• U.S.

Fashion: Turn On, Turn Off

2 minute read
TIME

Diana Dew, 23, wears spurs, subsists on brown rice, and has a boy friend called Medulla Oblongata who blows oud for an acid-rock combo known as the Gurus. She is also, as of five months ago, a designer for the far-out Paraphernalia boutique chain. And so quickly do things happen in the mod, mod world of fashion that she has already been hailed as a major innovator, and last week was the hit of the show at Paraphernalia’s Manhattan workshop.

What Diana has done—and nobody thought of doing before—is to make dresses that switch on and off. By using pliable plastic lamps sewn into the clothes in segments and connected to a rechargeable battery pack worn on the hip, just like Batman, she has been able to produce minidresses with throbbing hearts and pulsating belly stars, as well as pants with flashing vertical side seams and horizontal bands that march up and down the legs in luminous sequence. “They’re hyperdelic transsensory experiences,” says Diana. Potentiometers on the battery pack allow the wearer to produce from one to twelve flashes per second.
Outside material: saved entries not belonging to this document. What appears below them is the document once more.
Relaxed structures: SnIn4Te7

In SnIn4Te7, every Te atom was replaced by S or Se. Each began in the structure of SnIn4Te7, and the atoms and the lattice relaxed within its symmetry.

SnIn4Te7 (P-3m1), relaxed in rev-vdW-DF2 (VASP):
{"group": "P-3m1", "cell": {"a": 4.332, "c": 23.115}, "sites": [["In", "2d", "1/3", "2/3", 0.1675], ["In", "2d", "1/3", "2/3", 0.4162], ["Sn", "1a", 0, 0, 0], ["Te", "1b", 0, 0, 0.5], ["Te", "2c", 0, 0, 0.2317], ["Te", "2d", "1/3", "2/3", 0.6495], ["Te", "2d", "1/3", "2/3", 0.9192]]}

SnIn4S7 (P-3m1), relaxed in rev-vdW-DF2 (VASP):
{"group": "P-3m1", "cell": {"a": 3.866, "c": 21.159}, "sites": [["In", "2d", "1/3", "2/3", 0.1678], ["In", "2d", "1/3", "2/3", 0.416], ["S", "1b", 0, 0, 0.5], ["S", "2c", 0, 0, 0.2253], ["S", "2d", "1/3", "2/3", 0.6417], ["S", "2d", "1/3", "2/3", 0.9161], ["Sn", "1a", 0, 0, 0]]}

SnIn4Se7 (P-3m1), relaxed in r2SCAN+rVV10 (VASP):
{"group": "P-3m1", "cell": {"a": 4.002, "c": 22.261}, "sites": [["In", "2d", "1/3", "2/3", 0.165], ["In", "2d", "1/3", "2/3", 0.4171], ["Se", "1b", 0, 0, 0.5], ["Se", "2c", 0, 0, 0.2236], ["Se", "2d", "1/3", "2/3", 0.6421], ["Se", "2d", "1/3", "2/3", 0.9184], ["Sn", "1a", 0, 0, 0]]}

The batteries themselves can be recharged by being plugged in, just like an electric toothbrush, and at full strength are good for five hours of flashing. “If a girl wants to flash for ten hours, she’ll have to get a bigger battery,” says Diana.

She also is busy expanding the Dew line to include wide neckties (“the flashiest ever”), a dress that spells out words, and even one that is wired to play music. There is always the chance, of course, that one of her hyperdelic transsensory minis might break down. No problem. Says Diana: “Please just take it to the nearest radio-TV repair shop.”